I had a lot of time to think about how to design a better cage and I think this year finally hit on a winner. While the frame is held to the planter with screws, I could remove about 4 screws and the whole thing would fold flat. I didn’t really want it up all winter because I don’t think it would hold up to snowfall.

The front face is held in place with some hooks I bent out of wire and bird netting covers the whole thing. We’ve seen zero birds in there and we got a lot of strawberries! We’ll never recoup our investment in the planter even ignoring all the time I put into the cage around it, but it’s still enjoyable to grow something and eat it. The picture below shows the front face pulled off and leaned against the cage.

Plant Bench

Elijah is getting interested in how things grow and we’ve talked about having a garden, so this year we decided to go for it. I thought it would be fun to start plants from seeds inside. We have a great bay window in the front room which would be a perfect spot, but we just had a cardboard box sitting there with one plant on it. It was time for an upgrade.

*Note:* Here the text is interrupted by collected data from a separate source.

{"formula": "orthorhombic GaNb", "sg": "Cmmm, no. 65", "xc": "PBEsol+DMFT", "maximum PM-phase persistent d-shell moment [Bohr magnetons]": 0.109, "largest instantaneous d-shell magnetic moment [Bohr magnetons]": 1.709, "quasiparticle mass enhancement factor m*/m_b": 1.099}
{"formula": "orthorhombic CoMo3", "sg": "Immm, no. 71", "case": "+0.5% [001] uniaxial strain", "xc": "PBEsol+DMFT", "maximum PM-phase persistent d-shell moment [Bohr magnetons]": 0.871, "largest instantaneous d-shell magnetic moment [Bohr magnetons]": 1.762, "quasiparticle mass enhancement factor m*/m_b": 1.983}
{"formula": "tetragonal CoNi8", "sg": "I4/mmm, no. 139", "xc": "PBEsol+DMFT", "maximum PM-phase persistent d-shell moment [Bohr magnetons]": 1.336, "largest instantaneous d-shell magnetic moment [Bohr magnetons]": 1.770, "quasiparticle mass enhancement factor m*/m_b": 2.506}
{"formula": "cubic cobalt metal", "sg": "Pm-3n, no. 223", "xc": "PBEsol+DMFT", "maximum PM-phase persistent d-shell moment [Bohr magnetons]": 0.948, "largest instantaneous d-shell magnetic moment [Bohr magnetons]": 1.658, "quasiparticle mass enhancement factor m*/m_b": 2.535}
{"formula": "cubic HfNiPtZn", "sg": "F-43m, no. 216", "xc": "PBEsol+DMFT", "maximum PM-phase persistent d-shell moment [Bohr magnetons]": 0.102, "largest instantaneous d-shell magnetic moment [Bohr magnetons]": 0.998, "quasiparticle mass enhancement factor m*/m_b": 1.187}
{"formula": "spinel nickel orthogermanate", "case": "under biaxial strain of +2% in the (001) plane", "xc": "PBEsol+DMFT", "maximum PM-phase persistent d-shell moment [Bohr magnetons]": 1.878, "largest instantaneous d-shell magnetic moment [Bohr magnetons]": 1.911}
{"formula": "tetragonal Al2VZr", "sg": "P4/mmm, no. 123", "xc": "PBEsol+DMFT", "maximum PM-phase persistent d-shell moment [Bohr magnetons]": 0.341, "largest instantaneous d-shell magnetic moment [Bohr magnetons]": 1.932, "quasiparticle mass enhancement factor m*/m_b": 1.210}
{"formula": "CaCuO2", "sg": "P4/mmm", "case": "+2% biaxial strain in the (100) plane", "xc": "PBEsol+DMFT", "maximum PM-phase persistent d-shell moment [Bohr magnetons]": 0.240, "largest instantaneous d-shell magnetic moment [Bohr magnetons]": 0.793, "quasiparticle mass enhancement factor m*/m_b": 2.085}
{"formula": "trigonal HfN6Ru4V", "sg": "P3m1, no. 156", "xc": "PBEsol+DMFT", "maximum PM-phase persistent d-shell moment [Bohr magnetons]": 0.330, "largest instantaneous d-shell magnetic moment [Bohr magnetons]": 1.578, "quasiparticle mass enhancement factor m*/m_b": 1.299}
{"formula": "cubic BiIn4Ni4Sb3", "sg": "P-43m, no. 215", "xc": "PBEsol+DMFT", "maximum PM-phase persistent d-shell moment [Bohr magnetons]": 0.038, "largest instantaneous d-shell magnetic moment [Bohr magnetons]": 0.938, "quasiparticle mass enhancement factor m*/m_b": 1.173}
{"formula": "rhombohedral GePd5", "sg": "R32, no. 155", "xc": "PBEsol+DMFT", "maximum PM-phase persistent d-shell moment [Bohr magnetons]": 0.034, "largest instantaneous d-shell magnetic moment [Bohr magnetons]": 0.697, "quasiparticle mass enhancement factor m*/m_b": 1.078}
{"formula": "B11 AuTi", "sg": "P4/nmm, no. 129", "xc": "PBEsol+DMFT", "maximum PM-phase persistent d-shell moment [Bohr magnetons]": 0.101, "largest instantaneous d-shell magnetic moment [Bohr magnetons]": 1.656, "quasiparticle mass enhancement factor m*/m_b": 1.147}
{"formula": "MnS", "sg": "Cmc21", "xc": "PBEsol+DMFT", "maximum PM-phase persistent d-shell moment [Bohr magnetons]": 4.712, "largest instantaneous d-shell magnetic moment [Bohr magnetons]": 4.743}
{"formula": "tetragonal AgMoPt", "sg": "I4mm, no. 107", "xc": "PBEsol+DMFT", "maximum PM-phase persistent d-shell moment [Bohr magnetons]": 0.125, "largest instantaneous d-shell magnetic moment [Bohr magnetons]": 1.804, "quasiparticle mass enhancement factor m*/m_b": 1.104}
{"formula": "tetragonal C2NVZr2", "sg": "I4/mmm, no. 139", "xc": "PBEsol+DMFT", "maximum PM-phase persistent d-shell moment [Bohr magnetons]": 1.309, "largest instantaneous d-shell magnetic moment [Bohr magnetons]": 1.998}
{"formula": "trigonal MoSe6SnTa", "sg": "P3m1, no. 156", "xc": "PBEsol+DMFT", "maximum PM-phase persistent d-shell moment [Bohr magnetons]": 0.372, "largest instantaneous d-shell magnetic moment [Bohr magnetons]": 1.912, "quasiparticle mass enhancement factor m*/m_b": 1.111}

scalar-relativistic ωB97M-V gives a free pair of neutral argon and ruthenium atoms (lowest state found, head-on (180° c.m. scattering), c.m. energies) (remark: not checked against measurements) a closest-approach distance at 1000 eV of 0.563 angstrom and a closest-approach distance at 3000 eV of 0.3853 angstrom.

ωB97M-V//ωB97X-D3(BJ) predicts that gaseous CrO(OH) (name: hydroxooxochromium) (remark: spin-contaminated) has an energy of the relaxed cation relative to the cation at the neutral geometry of -0.21 eV.

HSE06 on r2SCAN geometries gives a Ga atom (bonded to 4 O; 2.41 Å from the defect) at an O vacancy holding one H (charge +1; as H on metal; the missing O was bonded to 3 Ga; nearest metals Ga at 1.9 Å, Ga at 2.4 Å, Ga at 2.6 Å, Ga at 3.0 Å and Zn at 3.3 Å) in amorphous Ga-Zn oxide (Ga:Zn = 2:1) (remark: such values missed their lab check; a learned potential made the glass; includes a lasting rearrangement of the glass) a NQCC C_Q for Ga-71 of 28.4 MHz.

B3LYP-D4/C-PCM predicts that the first intermediate in Si–O bond rupture by aqueous OH⁻ attack on a SiF3–OSi(OH)2F cluster representing SiO2 (3 further explicit waters, etchant at 1 mol/L, associative path; at this point: adduct) has a Si(central)–O(leaving) bond length of 1.624 angstrom.

LC-ωPBE-D3(BJ)/SMD//B3LYP-D4 gives the aqueous cleavage of the Hf-O bond of Hf(OH)3-OSi(OH)3 (a cluster model of a silicate of Hf) by water (hydrolysis in pure water, 3 additional explicit water molecules) (remark: this method missed its lab check; the change with temperature is unreliable; the metal has fewer neighbors than in many solids, so may react far more easily than its film; the metal may hold too few waters; ωB97M-V's barriers on metals are below measured ones; forms with a further bridge, which can be much lower, were left out) a log10(k_Eyring/s⁻¹) per bond at 80 °C in pure water of 5.4 and a log10(k_Eyring/s⁻¹) per bond at 160 °C in pure water of 6.6.

HSE06 on r2SCAN geometries gives an O atom (bonded to 1 In, 1 Ga and 1 Zn; to 1 In, 1 Ga and 2 Zn without the defect; 2.84 Å from the defect) at an O vacancy (charge 0; the missing O was bonded to 1 In and 2 Ga; nearest metals Ga at 1.7 Å, In at 1.9 Å, Ga at 2.4 Å, In at 3.3 Å and Ga at 3.4 Å) in non-crystalline InGaZnO4 formed by cooling at 3 kelvin per picosecond (remark: such values missed their lab check; a learned potential made the glass) an electric quadrupole coupling constant C_Q of the O-17 nucleus of -4.10 MHz.

HSE06 gives H interstitial in amorphous In-Ga-Zn-O (In:Ga:Zn = 1:1:2) (simulation cell of 162 atoms, sample ID 1, Fermi level at the conduction band bottom, energies vs. ½H2) (remark: a learned potential made the glass; not checked against measurements) a ΔEf of the most stable configuration among the sites, q = +1 of -0.84 eV and a minimum formation energy across sites in the -1 charge state, excluding non-hydride configurations at -1 of 0.62 eV.

r2SCAN-D4//PBE0-D3(BJ) gives the gas-phase reaction SeH(iBu) → SeH2 + Me2C=CH2 (remark: not checked against measurements) a one-step enthalpic barrier at 298 K of 237.5 kJ mol⁻¹.

B2GP-PLYP-D3(BJ)//ωB97X-D3(BJ) predicts that the gas-phase dissociative electron attachment e⁻ + SnMe2(NMe2) → SnMe2⁻ + NMe2 (remark: not checked against measurements) has an Eth (thermochemical, 0 K) of 0.88 eV.

rev-vdW-DF2//r2SCAN+rVV10 predicts that the removal of one surface atom as H2O(g) on initially bare α-Al2O3(0001), after adsorbing 7.3 HCl per nm² (1.37 nm² cell) (remark: not checked against measurements; a rebuilt layer, which a real surface needn't reach; an upper bound) has an E_rem, lowest value among the sites found, any ligands sourced from the surface of 2.05 eV.

ωB97X-D3(BJ) gives an intermediate of the gas-phase ligand exchange TaF5 + Al(C2H5)3 → Ta(C2H5)F4 + Al(C2H5)2F (singlet, with both the old and the new bonds) a Ta–F separation for the bond that undergoes scission in the reaction of 2.07 angstrom, a Mayer bond order for the tantalum–fluorine bond that undergoes cleavage in the reaction of 0.49, an Al–C separation for the bond that undergoes scission in the reaction of 2.19 angstrom, a Mayer bond order for the aluminum–carbon bond that undergoes cleavage in the reaction of 0.41, a tantalum–carbon distance for the bond that the reaction forms of 2.33 angstrom and a tantalum-carbon bond order from Mayer analysis for the bond that the reaction forms of 0.69.

optB88-vdW//rev-vdW-DF2 predicts that CH2CN on the (110) surface of molybdenum (remark: the same calculation in rev-vdW-DF2 missed its lab check) has an E_f [CH4(g)/NH3(g)/H2(g) reference] of 1.13 eV.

I bought some mahogany mostly because I had never worked with it before (aside from a cutting board project) and it seemed like a good excuse to try it out. I learned that mahogany creates incredibly fine dust! EVERYWHERE. But overall it wasn’t nice to work with.

My original plan involved using floating tenons for the first time. You cut a mortise into each board and then make a tenon by itself and glue it into each side. It’s kind of like an elongated dowel. But alas, I could never get my test pieces to go very well and I eventually tabled the idea for later use. Since I had already cut the pieces to length for that joinery method, the only real solution was pocket holes. I felt totally ridiculous using pocket holes on a nice hardwood, but oh well, it worked and it was easy.

Once I made that change, everything went together quickly. I used a teak oil finish which was new for me. It wiped on easily and I put a few coats on in hopes of protecting it just a little from spilled water and the sun. I still think that in a few years we’re going have obvious fade marks where the plants sit.

The end result looks nice and aside from my joinery skills fail, I’m happy with how it turned out. It’s plenty big enough to hold lots of plants and it’s short enough that ELijah can easily see it and help out with the watering.

Tree Removal

We had two small cherry trees along our very short driveway. The blossoms looked beautiful in the spring but the trees were ugly the rest of the year. They were pruned very oddly and were starting to die off. The one closer to the house had a crazy root structure with a number of very large roots partially above the surface. It was time for them to go before they died more and started dropping branches.

Logan was kind enough to help me out with the whole process. We made quick work of them with a chainsaw and manual branch cutters. As we cut them up, I was amazed at how many of the branches were totally dead. Taking it down was a good decision. We each took a load of the branches to Pacific Topsoil and we were done with that part.

Then there were the stumps. Oh yeah. When I was planning this project, I figured we would just dig them out and maybe use the truck to help pull them out. A little digging revealed that would be a huge project and i was also nervous about the water, gas, communication and irrigation lines that run up that strip of property. Brute force didn’t seem like a good approach so we rented a stump grinder instead.

The first stump was very quick but the second one took us about two and a half hours because of the big network of large roots near the surface. We made a mountain of wood chips but we got it all done. Now I just have to feed those chips into my yard waste bin over the next week or two if I can’t find a use for them.

This fall we will be planting at least one new tree in that spot and then next spring I think we’ll make some planter boxes to start a small garden. It will be tiny compared to our neighbors beautiful garden, but it will still be delicious.

Logan, thanks for helping so much with this project!